= About this exercise =
Once you reach the line containing "r2SCAN predicts that intermetallic Fe3Ga2" in the data below, restate each line word for word up to and including the one containing "r2SCAN gives potassium".

Collected data entries:
+===+

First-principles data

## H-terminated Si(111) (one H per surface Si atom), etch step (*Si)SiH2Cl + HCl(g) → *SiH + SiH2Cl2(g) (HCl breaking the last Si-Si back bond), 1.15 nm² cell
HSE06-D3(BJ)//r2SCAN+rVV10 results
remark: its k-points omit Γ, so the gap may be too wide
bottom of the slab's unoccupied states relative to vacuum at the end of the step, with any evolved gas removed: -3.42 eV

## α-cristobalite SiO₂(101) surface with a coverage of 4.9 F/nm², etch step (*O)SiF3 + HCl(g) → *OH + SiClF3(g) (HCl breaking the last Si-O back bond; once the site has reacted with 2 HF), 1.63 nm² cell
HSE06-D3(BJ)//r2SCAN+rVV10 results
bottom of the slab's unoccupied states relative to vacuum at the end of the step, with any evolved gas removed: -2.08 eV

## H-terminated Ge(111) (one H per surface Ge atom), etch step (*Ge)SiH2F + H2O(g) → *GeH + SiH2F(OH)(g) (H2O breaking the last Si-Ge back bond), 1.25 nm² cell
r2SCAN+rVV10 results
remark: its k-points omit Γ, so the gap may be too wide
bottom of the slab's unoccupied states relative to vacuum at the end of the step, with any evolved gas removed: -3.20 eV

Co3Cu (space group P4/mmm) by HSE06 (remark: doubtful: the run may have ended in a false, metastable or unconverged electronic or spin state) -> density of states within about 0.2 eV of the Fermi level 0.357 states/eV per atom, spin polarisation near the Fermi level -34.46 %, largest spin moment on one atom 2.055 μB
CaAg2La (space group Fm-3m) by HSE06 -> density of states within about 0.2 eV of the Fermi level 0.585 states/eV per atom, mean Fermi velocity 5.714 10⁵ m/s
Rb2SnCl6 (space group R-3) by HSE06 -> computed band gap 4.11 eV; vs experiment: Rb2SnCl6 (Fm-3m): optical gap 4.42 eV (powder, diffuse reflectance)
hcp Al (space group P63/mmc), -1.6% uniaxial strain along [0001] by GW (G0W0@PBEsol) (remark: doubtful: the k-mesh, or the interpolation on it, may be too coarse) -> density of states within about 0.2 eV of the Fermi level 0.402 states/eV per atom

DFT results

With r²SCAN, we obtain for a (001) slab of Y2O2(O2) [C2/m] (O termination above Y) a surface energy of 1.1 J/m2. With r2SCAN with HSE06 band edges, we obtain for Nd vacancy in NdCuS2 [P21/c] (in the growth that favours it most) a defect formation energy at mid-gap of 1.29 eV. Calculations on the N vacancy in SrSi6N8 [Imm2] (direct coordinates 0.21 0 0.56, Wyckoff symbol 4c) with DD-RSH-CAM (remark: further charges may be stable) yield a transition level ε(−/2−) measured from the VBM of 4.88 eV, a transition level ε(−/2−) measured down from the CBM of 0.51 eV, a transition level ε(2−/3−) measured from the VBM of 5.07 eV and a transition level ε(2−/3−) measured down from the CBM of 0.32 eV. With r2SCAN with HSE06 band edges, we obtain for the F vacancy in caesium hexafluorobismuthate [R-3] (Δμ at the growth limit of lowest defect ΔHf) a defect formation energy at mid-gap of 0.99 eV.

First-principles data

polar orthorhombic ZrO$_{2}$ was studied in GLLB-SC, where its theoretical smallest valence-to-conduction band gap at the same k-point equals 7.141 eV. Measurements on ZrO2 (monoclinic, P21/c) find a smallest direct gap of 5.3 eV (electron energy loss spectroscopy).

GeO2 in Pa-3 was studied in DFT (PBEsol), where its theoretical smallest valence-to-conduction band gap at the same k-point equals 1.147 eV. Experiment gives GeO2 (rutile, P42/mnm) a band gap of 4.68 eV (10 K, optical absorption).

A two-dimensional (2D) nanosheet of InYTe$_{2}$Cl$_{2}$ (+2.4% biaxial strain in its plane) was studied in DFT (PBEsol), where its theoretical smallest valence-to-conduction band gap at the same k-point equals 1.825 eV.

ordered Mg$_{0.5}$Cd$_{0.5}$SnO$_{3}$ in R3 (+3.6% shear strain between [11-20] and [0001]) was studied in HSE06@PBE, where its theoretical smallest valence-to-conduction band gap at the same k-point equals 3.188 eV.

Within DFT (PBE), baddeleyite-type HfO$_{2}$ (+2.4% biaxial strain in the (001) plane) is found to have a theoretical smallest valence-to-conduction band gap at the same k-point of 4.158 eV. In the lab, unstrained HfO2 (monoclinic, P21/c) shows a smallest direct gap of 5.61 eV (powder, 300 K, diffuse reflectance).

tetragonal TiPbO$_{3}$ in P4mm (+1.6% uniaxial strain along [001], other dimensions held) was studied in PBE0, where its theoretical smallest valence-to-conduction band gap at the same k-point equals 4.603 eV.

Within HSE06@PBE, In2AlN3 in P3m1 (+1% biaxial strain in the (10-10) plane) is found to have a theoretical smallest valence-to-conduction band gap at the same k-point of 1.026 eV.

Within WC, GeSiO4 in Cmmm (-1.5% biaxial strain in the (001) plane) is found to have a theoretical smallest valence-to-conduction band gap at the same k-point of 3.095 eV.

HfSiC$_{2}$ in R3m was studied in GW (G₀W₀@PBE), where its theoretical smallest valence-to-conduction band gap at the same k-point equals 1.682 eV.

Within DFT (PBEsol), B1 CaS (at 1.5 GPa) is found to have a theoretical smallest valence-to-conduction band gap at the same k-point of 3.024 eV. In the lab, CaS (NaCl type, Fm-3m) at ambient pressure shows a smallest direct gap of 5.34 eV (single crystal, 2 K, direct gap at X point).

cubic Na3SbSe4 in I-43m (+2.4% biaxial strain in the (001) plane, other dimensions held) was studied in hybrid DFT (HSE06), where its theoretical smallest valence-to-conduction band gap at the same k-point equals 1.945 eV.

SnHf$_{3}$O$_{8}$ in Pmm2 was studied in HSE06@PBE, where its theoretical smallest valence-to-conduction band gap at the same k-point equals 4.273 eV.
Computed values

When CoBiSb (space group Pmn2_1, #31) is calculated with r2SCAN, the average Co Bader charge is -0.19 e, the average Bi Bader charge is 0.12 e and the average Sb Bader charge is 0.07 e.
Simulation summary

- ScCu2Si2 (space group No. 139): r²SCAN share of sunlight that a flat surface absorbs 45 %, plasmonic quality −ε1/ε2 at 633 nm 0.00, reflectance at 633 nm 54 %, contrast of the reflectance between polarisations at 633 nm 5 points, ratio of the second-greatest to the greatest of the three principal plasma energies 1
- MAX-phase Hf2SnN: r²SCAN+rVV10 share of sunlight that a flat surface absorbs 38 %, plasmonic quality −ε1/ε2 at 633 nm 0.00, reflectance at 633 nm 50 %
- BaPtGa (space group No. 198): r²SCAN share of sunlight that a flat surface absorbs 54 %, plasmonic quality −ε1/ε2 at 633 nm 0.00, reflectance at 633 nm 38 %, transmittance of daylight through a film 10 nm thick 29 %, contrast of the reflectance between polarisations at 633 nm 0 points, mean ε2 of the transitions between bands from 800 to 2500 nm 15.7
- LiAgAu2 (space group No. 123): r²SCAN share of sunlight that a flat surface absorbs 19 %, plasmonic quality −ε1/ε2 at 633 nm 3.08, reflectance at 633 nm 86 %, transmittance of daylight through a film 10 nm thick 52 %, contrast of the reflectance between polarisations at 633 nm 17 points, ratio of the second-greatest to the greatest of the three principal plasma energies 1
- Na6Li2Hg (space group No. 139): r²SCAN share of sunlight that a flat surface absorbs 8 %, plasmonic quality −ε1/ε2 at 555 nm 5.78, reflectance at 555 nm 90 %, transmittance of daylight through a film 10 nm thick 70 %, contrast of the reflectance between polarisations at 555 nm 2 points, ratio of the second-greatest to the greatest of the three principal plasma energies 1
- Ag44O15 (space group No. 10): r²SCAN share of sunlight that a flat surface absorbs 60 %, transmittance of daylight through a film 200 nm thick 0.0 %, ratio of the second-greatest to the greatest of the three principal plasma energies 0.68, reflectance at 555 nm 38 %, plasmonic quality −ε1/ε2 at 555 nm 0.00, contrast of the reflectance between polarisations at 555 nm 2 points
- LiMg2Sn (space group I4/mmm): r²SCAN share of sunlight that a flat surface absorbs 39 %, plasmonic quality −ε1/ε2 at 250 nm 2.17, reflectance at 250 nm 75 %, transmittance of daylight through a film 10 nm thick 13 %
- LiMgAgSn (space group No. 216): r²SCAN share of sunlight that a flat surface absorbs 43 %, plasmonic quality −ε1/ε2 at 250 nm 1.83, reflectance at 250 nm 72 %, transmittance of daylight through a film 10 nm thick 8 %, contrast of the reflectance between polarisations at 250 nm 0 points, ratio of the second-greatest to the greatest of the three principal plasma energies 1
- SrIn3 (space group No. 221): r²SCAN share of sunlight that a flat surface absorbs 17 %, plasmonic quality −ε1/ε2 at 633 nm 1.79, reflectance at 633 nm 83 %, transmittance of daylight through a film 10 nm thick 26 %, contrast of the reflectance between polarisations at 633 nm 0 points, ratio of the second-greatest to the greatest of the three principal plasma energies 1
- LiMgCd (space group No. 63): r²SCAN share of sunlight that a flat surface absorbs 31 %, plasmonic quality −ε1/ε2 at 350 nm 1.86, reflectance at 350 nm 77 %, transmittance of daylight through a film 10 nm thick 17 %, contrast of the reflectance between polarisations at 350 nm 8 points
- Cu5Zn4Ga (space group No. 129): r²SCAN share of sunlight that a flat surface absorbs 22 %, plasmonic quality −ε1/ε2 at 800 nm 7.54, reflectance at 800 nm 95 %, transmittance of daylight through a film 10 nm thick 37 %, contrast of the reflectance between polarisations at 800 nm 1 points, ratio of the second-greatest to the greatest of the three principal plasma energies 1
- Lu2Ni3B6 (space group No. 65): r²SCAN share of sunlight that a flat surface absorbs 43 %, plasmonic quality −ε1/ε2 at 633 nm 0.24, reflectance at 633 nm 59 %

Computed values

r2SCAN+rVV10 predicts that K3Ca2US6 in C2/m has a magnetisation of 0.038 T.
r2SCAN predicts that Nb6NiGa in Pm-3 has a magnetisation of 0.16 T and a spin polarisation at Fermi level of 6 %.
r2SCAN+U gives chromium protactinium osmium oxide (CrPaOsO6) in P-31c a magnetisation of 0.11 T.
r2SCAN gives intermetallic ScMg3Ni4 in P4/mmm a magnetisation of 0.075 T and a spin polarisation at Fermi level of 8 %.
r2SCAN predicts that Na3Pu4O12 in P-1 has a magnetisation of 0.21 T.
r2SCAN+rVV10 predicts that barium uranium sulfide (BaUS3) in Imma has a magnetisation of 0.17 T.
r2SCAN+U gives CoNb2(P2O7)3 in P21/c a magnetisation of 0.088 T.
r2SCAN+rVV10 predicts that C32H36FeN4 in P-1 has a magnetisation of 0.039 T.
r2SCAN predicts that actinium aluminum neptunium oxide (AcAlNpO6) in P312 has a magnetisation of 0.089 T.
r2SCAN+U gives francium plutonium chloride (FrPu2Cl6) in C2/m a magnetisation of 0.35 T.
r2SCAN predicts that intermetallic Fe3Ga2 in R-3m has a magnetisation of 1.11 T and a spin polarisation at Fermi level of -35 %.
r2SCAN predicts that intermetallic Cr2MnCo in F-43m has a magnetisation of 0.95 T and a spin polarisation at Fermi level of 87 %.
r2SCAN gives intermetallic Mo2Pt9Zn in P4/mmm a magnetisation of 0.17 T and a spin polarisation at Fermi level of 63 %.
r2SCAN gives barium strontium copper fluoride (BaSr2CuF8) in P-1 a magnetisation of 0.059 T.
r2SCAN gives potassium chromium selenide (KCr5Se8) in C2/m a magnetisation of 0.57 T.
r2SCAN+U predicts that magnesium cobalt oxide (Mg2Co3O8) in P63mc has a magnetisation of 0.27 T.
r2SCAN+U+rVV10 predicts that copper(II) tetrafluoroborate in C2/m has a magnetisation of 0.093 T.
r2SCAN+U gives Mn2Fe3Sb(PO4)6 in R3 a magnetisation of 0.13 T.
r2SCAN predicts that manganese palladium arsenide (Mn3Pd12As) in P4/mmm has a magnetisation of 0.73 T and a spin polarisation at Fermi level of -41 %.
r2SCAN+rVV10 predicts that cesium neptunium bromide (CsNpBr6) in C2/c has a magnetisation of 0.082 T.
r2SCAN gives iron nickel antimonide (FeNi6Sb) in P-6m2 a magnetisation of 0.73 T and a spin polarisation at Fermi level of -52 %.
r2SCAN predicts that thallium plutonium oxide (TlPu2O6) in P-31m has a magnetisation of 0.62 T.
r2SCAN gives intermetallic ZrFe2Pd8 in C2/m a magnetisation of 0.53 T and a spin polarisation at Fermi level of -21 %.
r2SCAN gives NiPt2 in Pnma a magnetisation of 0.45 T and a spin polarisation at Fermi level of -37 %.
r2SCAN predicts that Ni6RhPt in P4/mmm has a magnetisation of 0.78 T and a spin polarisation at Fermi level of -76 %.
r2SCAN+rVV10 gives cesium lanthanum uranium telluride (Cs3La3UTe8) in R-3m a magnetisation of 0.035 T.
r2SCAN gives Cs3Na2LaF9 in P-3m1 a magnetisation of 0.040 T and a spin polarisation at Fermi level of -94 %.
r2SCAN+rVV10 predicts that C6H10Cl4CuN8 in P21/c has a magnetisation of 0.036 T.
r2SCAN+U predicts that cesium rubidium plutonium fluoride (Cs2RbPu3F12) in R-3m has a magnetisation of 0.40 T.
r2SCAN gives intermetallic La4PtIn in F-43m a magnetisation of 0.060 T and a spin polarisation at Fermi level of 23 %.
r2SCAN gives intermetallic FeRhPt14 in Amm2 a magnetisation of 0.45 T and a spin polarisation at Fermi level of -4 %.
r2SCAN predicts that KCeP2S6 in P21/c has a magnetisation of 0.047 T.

+===+

= Final answer =
r2SCAN predicts that intermetallic Fe3Ga2 in R-3m has a magnetisation of 1.11 T and a spin polarisation at Fermi level of -35 %.
r2SCAN predicts that intermetallic Cr2MnCo in F-43m has a magnetisation of 0.95 T and a spin polarisation at Fermi level of 87 %.
r2SCAN gives intermetallic Mo2Pt9Zn in P4/mmm a magnetisation of 0.17 T and a spin polarisation at Fermi level of 63 %.
r2SCAN gives barium strontium copper fluoride (BaSr2CuF8) in P-1 a magnetisation of 0.059 T.
r2SCAN gives potassium chromium selenide (KCr5Se8) in C2/m a magnetisation of 0.57 T.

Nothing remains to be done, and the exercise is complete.